Our visual system distorts reality in various ways in order to present a view of the world that is (usually) more helpful to us than a truly accurate representation would be. Optical illusions lay bare the tricks our brains are pulling on us. They are powerful reminders that we don’t see reality as it is.
If you lay a ruler across the lines in the above checkerboard pattern you’ll see that they are perfectly straight, even though they certainly don’t appear that way.
Quoting Hoffman again:
Evolution has shaped us with perceptions that allow us to survive. They guide adaptive behaviors. But part of that involves hiding from us the stuff we don’t need to know. And that’s pretty much all of reality, whatever reality might be. If you had to spend all that time figuring it out, the tiger would eat you.
Hoffman has developed a mathematical model of conscious experience:
My intuition was, there are conscious experiences. I have pains, tastes, smells, all my sensory experiences, moods, emotions and so forth. So I’m just going to say: One part of this consciousness structure is a set of all possible experiences. When I’m having an experience, based on that experience I may want to change what I’m doing. So I need to have a collection of possible actions I can take and a decision strategy that, given my experiences, allows me to change how I’m acting. That’s the basic idea of the whole thing. I have a space X of experiences, a space G of actions, and an algorithm D that lets me choose a new action given my experiences. Then I posited a W for a world, which is also a probability space. Somehow the world affects my perceptions, so there’s a perception map P from the world to my experiences, and when I act, I change the world, so there’s a map A from the space of actions to the world. That’s the entire structure. Six elements. The claim is: This is the structure of consciousness. I put that out there so people have something to shoot at.
Here’s the striking thing about that [the external world]. I can pull the W out of the model and stick a conscious agent in its place and get a circuit of conscious agents. In fact, you can have whole networks of arbitrary complexity. And that’s the world.

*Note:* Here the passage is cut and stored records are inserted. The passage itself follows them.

Calculated properties

At the r2SCAN level, Ti5Ge in C2/m (remark: the magnetic order is undecided) shows a largest atomic magnetic moment of 0.60 μ_B, a magnetization of 0.00 T, a Fermi-level spin polarization magnitude of 0.00 % and an energy by which FM order is favored over the best competing order of -2 meV per magnetic atom.
According to r2SCAN+rVV10, GdBrCl in R3m, rhombohedral (remark: the magnetic order is undecided) has a largest atomic magnetic moment of 7.30 μ_B, a magnetization of 1.12 T and an energy by which FM order is favored over the best competing order of 0.0 meV per magnetic atom.
At the r2SCAN level, Y6Fe2Ga in Immm, orthorhombic shows a largest atomic magnetic moment of 2.38 μ_B, a magnetization of 0.00 T, a Fermi-level spin polarization magnitude of 0.00 % and an energy by which FM order is favored over the best competing order of -7 meV per magnetic atom.
According to r2SCAN+U+rVV10, Cu2CoSbO5 in C2, monoclinic (remark: the magnetic order is undecided) has a largest atomic magnetic moment of 2.62 μ_B, a magnetization of 0.05 T, a Fermi-level spin polarization magnitude of 36 % and an energy by which FM order is favored over the best competing order of -13 meV per magnetic atom.
At the r2SCAN level, CrMoN2 in P-1, triclinic shows a largest atomic magnetic moment of 2.16 μ_B, a magnetization of 0.00 T and an energy by which FM order is favored over the best competing order of -290 meV per magnetic atom.
According to r2SCAN, Y2VMnC3 in C2/m, monoclinic has a largest atomic magnetic moment of 2.32 μ_B, a magnetization of 0.00 T, a Fermi-level spin polarization magnitude of 0.00 % and an energy by which FM order is favored over the best competing order of -112.4 meV per magnetic atom.
According to r2SCAN, CaMn2GeN4 in P3121, trigonal has a largest atomic magnetic moment of 3.06 μ_B, a magnetization of 0.00 T, a Fermi-level spin polarization magnitude of 0.00 % and an energy by which FM order is favored over the best competing order of -37 meV per magnetic atom.
At the r2SCAN+U level, Ba2Mn2Fe7GaO16 in Pc, monoclinic shows a largest atomic magnetic moment of 4.10 μ_B, a magnetization of 0.00 T and an energy by which FM order is favored over the best competing order of -308 meV per magnetic atom.
At the PBEsol level, Ta12CrGa5C6 in P-62m, hexagonal (remark: the magnetic order is undecided) shows a largest atomic magnetic moment of 1.01 μ_B, a magnetization of 0.03 T, a Fermi-level spin polarization magnitude of 10 % and an energy by which FM order is favored over the best competing order of 0.0 meV per magnetic atom.
At the r2SCAN level, ordered Zr0.5Ti1.5C in P-3m1, trigonal (remark: the magnetic order is undecided) shows a largest atomic magnetic moment of 0.05 μ_B, a magnetization of 0.06 T and a Fermi-level spin polarization magnitude of 8 %.
At the r2SCAN level, TiTa3C in P21/m, monoclinic (remark: the magnetic order is undecided) shows a largest atomic magnetic moment of 0.61 μ_B, a magnetization of 0.00 T, a Fermi-level spin polarization magnitude of 0.00 % and an energy by which FM order is favored over the best competing order of -3 meV per magnetic atom.
At the r2SCAN level, MgMnNi2 in Fm-3m shows a largest atomic magnetic moment of 3.70 μ_B, a magnetization of 1.13 T, a Fermi-level spin polarization magnitude of 67 % and an energy by which FM order is favored over the best competing order of 94 meV per magnetic atom.
At the r2SCAN+rVV10 level, FeSc2RuTe6 in R-3, rhombohedral shows a largest atomic magnetic moment of 3.49 μ_B, a magnetization of 0.00 T, a Fermi-level spin polarization magnitude of 0.00 % and an energy by which FM order is favored over the best competing order of -6 meV per magnetic atom.
At the r2SCAN level, Ni7B in Cmcm, orthorhombic (remark: the magnetic order is undecided) shows a largest atomic magnetic moment of 0.80 μ_B, a magnetization of 0.00 T, a Fermi-level spin polarization magnitude of 0.00 % and an energy by which FM order is favored over the best competing order of -2 meV per magnetic atom.
At the r2SCAN level, HfMn3Co8Si4 in Pm-3m, cubic shows a largest atomic magnetic moment of 3.19 μ_B, a magnetization of 1.08 T, a Fermi-level spin polarization magnitude of 100 % and an energy by which FM order is favored over the best competing order of 108 meV per magnetic atom.
At the r2SCAN level, In4WO5 in P2/c, monoclinic (remark: the magnetic order is undecided) shows a largest atomic magnetic moment of 0.17 μ_B, a magnetization of 0.02 T, a Fermi-level spin polarization magnitude of 31 % and an energy by which FM order is favored over the best competing order of 0.0 meV per magnetic atom.
According to r2SCAN, Mo2Mn2Fe2Si5 in Ibam, orthorhombic has a largest atomic magnetic moment of 2.19 μ_B, a magnetization of 0.00 T, a Fermi-level spin polarization magnitude of 0.00 % and an energy by which FM order is favored over the best competing order of -62.5 meV per magnetic atom.
At the r2SCAN level, Y2Co5Cu2 in R-3m, rhombohedral shows a largest atomic magnetic moment of 1.67 μ_B, a magnetization of 0.57 T, a Fermi-level spin polarization magnitude of 38 % and an energy by which FM order is favored over the best competing order of 10.6 meV per magnetic atom.
According to r2SCAN+U, CaNiIn2O5 in Pnma, orthorhombic has a largest atomic magnetic moment of 1.70 μ_B, a magnetization of 0.00 T and an energy by which FM order is favored over the best competing order of -1 meV per magnetic atom.
At the r2SCAN+U+rVV10 level, CoCrF7 in P1 shows a largest atomic magnetic moment of 3.12 μ_B, a magnetization of 0.00 T and an energy by which FM order is favored over the best competing order of -65 meV per magnetic atom.
According to r2SCAN+U, NiO in P63/mmc, hexagonal has a largest atomic magnetic moment of 1.65 μ_B, a magnetization of 0.00 T and an energy by which FM order is favored over the best competing order of -86.5 meV per magnetic atom. In experiments on NiO (rock salt, Fm-3m), the ordered moment is 2 μB (for Ni).
According to r2SCAN+U, SrMnO2(SO4) in P-1, triclinic (remark: the magnetic order is undecided) has a largest atomic magnetic moment of 2.51 μ_B, a magnetization of 0.00 T and an energy by which FM order is favored over the best competing order of -11 meV per magnetic atom.
At the r2SCAN level, SrCaCoN2 in C2/m, monoclinic shows a largest atomic magnetic moment of 1.63 μ_B, a magnetization of 0.00 T and an energy by which FM order is favored over the best competing order of -177 meV per magnetic atom.
At the LDA level, VPdAs in P-62m, hexagonal shows a largest atomic magnetic moment of 1.21 μ_B, a magnetization of 0.00 T, a Fermi-level spin polarization magnitude of 0.00 % and an energy by which FM order is favored over the best competing order of -15 meV per magnetic atom.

I call it conscious realism: Objective reality is just conscious agents, just points of view. Interestingly, I can take two conscious agents and have them interact, and the mathematical structure of that interaction also satisfies the definition of a conscious agent. This mathematics is telling me something. I can take two minds, and they can generate a new, unified single mind. Here’s a concrete example. We have two hemispheres in our brain. But when you do a split-brain operation, a complete transection of the corpus callosum, you get clear evidence of two separate consciousnesses. Before that slicing happened, it seemed there was a single unified consciousness. So it’s not implausible that there is a single conscious agent. And yet it’s also the case that there are two conscious agents there, and you can see that when they’re split. I didn’t expect that, the mathematics forced me to recognize this. It suggests that I can take separate observers, put them together and create new observers, and keep doing this ad infinitum. It’s conscious agents all the way down.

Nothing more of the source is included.